Prove $\operatorname{div}(A \circ f \circ A^{-1}) (p) = \operatorname{div}(f)(A^{-1}p)$ with $A \in \operatorname{GL}_3(\mathbb{R})$

Question

Let $A \in \operatorname{GL}_3(\mathbb{R})$ and $f: \mathbb{R}^3 \to \mathbb{R}^3$ a continuously differentiable vector field. We define the vector field $f_A := A \circ f \circ A^{-1}$

Prove that:

1. $\operatorname{div}(f_A) (p) = \operatorname{div}(f)(A^{-1}p)$ for all $p \in \mathbb{R^3}$
2. $\operatorname{rot}(f_A) (p) = \operatorname{rot}(f)(A^{-1}p)$ for all $p \in \mathbb{R^3}$, if $A\in \operatorname{SO}_3(\mathbb{R})$

How I tried solving it

by brute force:

$\operatorname{div}(f_A) (p)$ = ($\partial_1 A_{1,}(f_1(A_{1,}^{-1})) + \partial_2 A_{2,}(f_2(A_{2,}^{-1})) + \partial_3 A_{3,}(f_3(A_{3,}^{-1})))(p)$ However I do not really know how one continues from here.

By using the definition

Our textbook defines $\operatorname{div}(f)(p) = \lim_{h\to 0} \frac{1}{h^3} \int_{\partial(p+[0,h]^3)} f \cdot d\vec{n}$

Similary $\operatorname{rot}(f)(p) = \lim_{r\to 0} \frac{1}{\pi r^2} \int_{\partial B_r(p)} f \cdot d\vec{s}$

These definitions seem very technical so I am not sure how they should be used.

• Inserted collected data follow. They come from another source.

First-principles data

A (100)-oriented surface of SrCuNiAs2 (I-4m2, no. 119) (6.2 Å thick film) was studied in DFT (PBEsol), where its surface energy per unit area equals 1.0 J/m^2.
A (110)-oriented surface of α-zinc dichloride (10.3 Å thick film) was studied in AM05, where its surface energy per unit area equals 0.3 J/m^2.
Within SevenNet-l3i5+D3(BJ) (machine-learned potential), a (010)-oriented surface of GeSiO4 (Pmn21, no. 31) (17.3 Å thick film) is found to have a surface energy per unit area of 1.1 J/m^2.
A (110)-oriented surface of CaB6 (calcium hexaboride) (Pm-3m, no. 221) (5.9 Å thick film) was studied in DFT-LDA (remark: doubtful: it includes the strain energy of another functional's geometry), where its surface energy per unit area equals 3.2 J/m^2.
A (001)-oriented surface of MnP-type nickel monosilicide (13.8 Å thick film) was studied in DFT (PBEsol), where its surface energy per unit area equals 2.1 J/m^2.
The (001) surface of ZnS2 (Pa-3) (12.0 Å film) was studied in DFT (PBE), where its surface energy per unit area equals 0.2 J/m^2.
A (110)-oriented surface of fluorite strontium fluoride (Fm-3m, no. 225) (12.0 Å thick film) was studied in DFT-LDA, where its surface energy per unit area equals 0.7 J/m^2. Measurements on SrF2 (fluorite, Fm-3m) find a surface energy of 0.42 J/m² (controlled cleavage).
Within vdW-DF2, the (10-11) surface of AgAl4 (R-3m) (7.5 Å film) (remark: doubtful: it includes the strain energy of another functional's geometry) is found to have a surface energy per unit area of 0.6 J/m^2.
The (11-20) surface of ZnSiCS (R3m) (6.6 Å film) was studied in PBEsol+D3(BJ) (remark: doubtful: it includes the strain energy of another functional's geometry), where its surface energy per unit area equals 1.5 J/m^2.
The (110) surface of zinc-blende HgSe (F-43m) (4.3 Å film) was studied in PBEsol+D3 (remark: doubtful: it includes the strain energy of another functional's geometry), where its surface energy per unit area equals 0.3 J/m^2.
Within bond-order (force field), a (11-20)-oriented surface of Cd4SeTe3 (R3m, no. 160) (11.5 Å thick film) is found to have a surface energy per unit area of 0.6 J/m^2.
A (10-10)-oriented surface of MgS (magnesium sulphide) (P63mc, no. 186) (3.5 Å thick film) was studied in DFT (PBEsol) (remark: doubtful: it includes the strain energy of another functional's geometry), where its surface energy per unit area equals 0.8 J/m^2.
A (110)-oriented surface of zinc-blende gallium bismuthide (6.8 Å thick film) was studied in PET-MAD-S 1.6 (machine-learned potential), where its surface energy per unit area equals 0.4 J/m^2.
Within DFT (PBE), a (111)-oriented surface of vacancy-ordered double perovskite Rb2WCl6 (Fm-3m, no. 225) (17.0 Å thick film) (remark: doubtful: it includes the strain energy of another functional's geometry) is found to have a surface energy per unit area of 0.1 J/m^2.
A (11-20)-oriented surface of RuRh (R-3m, no. 166) (4.0 Å thick film) was studied in r2SCAN meta-GGA (remark: doubtful: it includes the strain energy of another functional's geometry), where its surface energy per unit area equals 2.8 J/m^2.
A (110)-oriented surface of rock-salt lithium fluoride (4.3 Å thick film) was studied in rSCAN, where its surface energy per unit area equals 1.0 J/m^2. In experiments on LiF (Fm-3m), the surface energy is 0.34 J/m² (experimental).
A (10-10)-oriented surface of wurtzite gallium(III) arsenide (13.9 Å thick film) was studied in DFT (PBE) (remark: doubtful: it includes the strain energy of another functional's geometry), where its surface energy per unit area equals 0.5 J/m^2. In the lab, GaAs (zinc-blende, F-43m) shows a surface energy of 0.86 J/m² ((110) face).
Within PET-OMAD-S (machine-learned potential), a (110)-oriented surface of Hf3TiC2N2 (P4mm, no. 99) (6.8 Å thick film) is found to have a surface energy per unit area of 1.6 J/m^2.
A (10-10)-oriented surface of MgLiP (P-62m, no. 189) (5.7 Å thick film) was studied in PET-OMat-S+D3(BJ) (machine-learned potential), where its surface energy per unit area equals 1.4 J/m^2.
Within PET-OMAD-S (machine-learned potential), a (110)-oriented surface of AlSb (aluminum antimonide) (F-43m, no. 216) (8.8 Å thick film) is found to have a surface energy per unit area of 0.6 J/m^2.
Within r2SCAN meta-GGA, a (100)-oriented surface of Ru2GeSi (P21, no. 4) (9.5 Å thick film) (remark: doubtful: it includes the strain energy of another functional's geometry) is found to have a surface energy per unit area of 1.9 J/m^2.
A (100)-oriented surface of MnP-type chromium monophosphide (Pnma, no. 62) (10.6 Å thick film) was studied in optB88-vdW (remark: doubtful: it includes the strain energy of another functional's geometry), where its surface energy per unit area equals 2.8 J/m^2.
The (11-20) surface of InGaTe2 (R-3m) (6.4 Å film) was studied in DFT (PBEsol), where its surface energy per unit area equals 0.4 J/m^2.
Within DFT (PBE), a (110)-oriented surface of LiGe (I41/a, no. 88) (10.5 Å thick film) is found to have a surface energy per unit area of 0.5 J/m^2.
The (010) surface of HfMoP2 (Imm2) (6.8 Å film) was studied in DFT (PBEsol) (remark: doubtful: it includes the strain energy of another functional's geometry), where its surface energy per unit area equals 2.3 J/m^2.
A (11-20)-oriented surface of RuNiAl6 (P-6m2, no. 187) (4.2 Å thick film) was studied in DFT (PBE) (remark: doubtful: it includes the strain energy of another functional's geometry), where its surface energy per unit area equals 1.3 J/m^2.
Within DFT (PBEsol), the (110) surface of YScN2 (P4/mmm) (11.8 Å film) (remark: doubtful: it includes the strain energy of another functional's geometry) is found to have a surface energy per unit area of 1.1 J/m^2.
Within DFT (PBE), a (001)-oriented surface of Ni3Al4 (C2/m, no. 12) (13.7 Å thick film) is found to have a surface energy per unit area of 1.4 J/m^2.
A (001)-oriented surface of FeTaO4 (iron(III) tantalate) (P21/c, no. 14) (7.6 Å thick film) was studied in MACE-MPA-0 (machine-learned potential) (remark: not the ground state), where its surface energy per unit area equals 1.1 J/m^2.
Within DFT (PBEsol), a (100)-oriented surface of Ga2AlAsSb2 (I-4m2, no. 119) (5.3 Å thick film) is found to have a surface energy per unit area of 0.3 J/m^2.
A (0001)-oriented surface of Mg3Sn (P63/mmc, no. 194) (7.7 Å thick film) was studied in DFT-LDA (remark: doubtful: it includes the strain energy of another functional's geometry), where its surface energy per unit area equals 0.7 J/m^2.
A (11-20)-oriented surface of Ag2CuIn (P3m1, no. 156) (8.9 Å thick film) was studied in DFT (PBEsol), where its surface energy per unit area equals 0.7 J/m^2.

Your help is greatly appreciated since I don't even know where to start.

Answer 1

For the divergence.

Applying the chain rule, the Fréchet dérivative of $f_A$ at $p$ is $$f_A^\prime(p)=A^\prime[(f \circ A^{-1})(p)] \circ f^\prime(A^{-1}(p)) \circ \left(A^{-1}\right)^\prime(p).$$

As $A$ and $A^\prime$ are linear applications, their Fréchet derivatives at any point are themselves. Hence $A^\prime[(f \circ A^{-1})(p)]=A$ and $\left(A^{-1}\right)^\prime(p)= A^{-1}$ which implies $$f_A^\prime(p)=A \circ f^\prime(A^{-1}(p)) \circ A^{-1}.$$

As for any $h: \mathbb{R}^3 \to \mathbb{R}^3$ continuously differentiable, $\operatorname{div}(h)(p) = \operatorname{Tr}(h^\prime(p))$ you get

$$\begin{align} \operatorname{div(f_A)}(p) &= \operatorname{Tr}(A \circ f^\prime(A^{-1}(p)) \circ A^{-1}) = \operatorname{Tr}(A \circ A^{-1} \circ f^\prime(A^{-1}(p)))\\ &=\operatorname{Tr}(f^\prime(A^{-1}(p))) = \operatorname{div}(f)(A^{-1}(p)) \end{align}$$

For the curl equality

Use the equality $$\operatorname{div}(X_0 \wedge F) = - \operatorname{rot}F \cdot X_0$$ where $X_0$ is any constant vector field and the identity above for $\operatorname{div}$.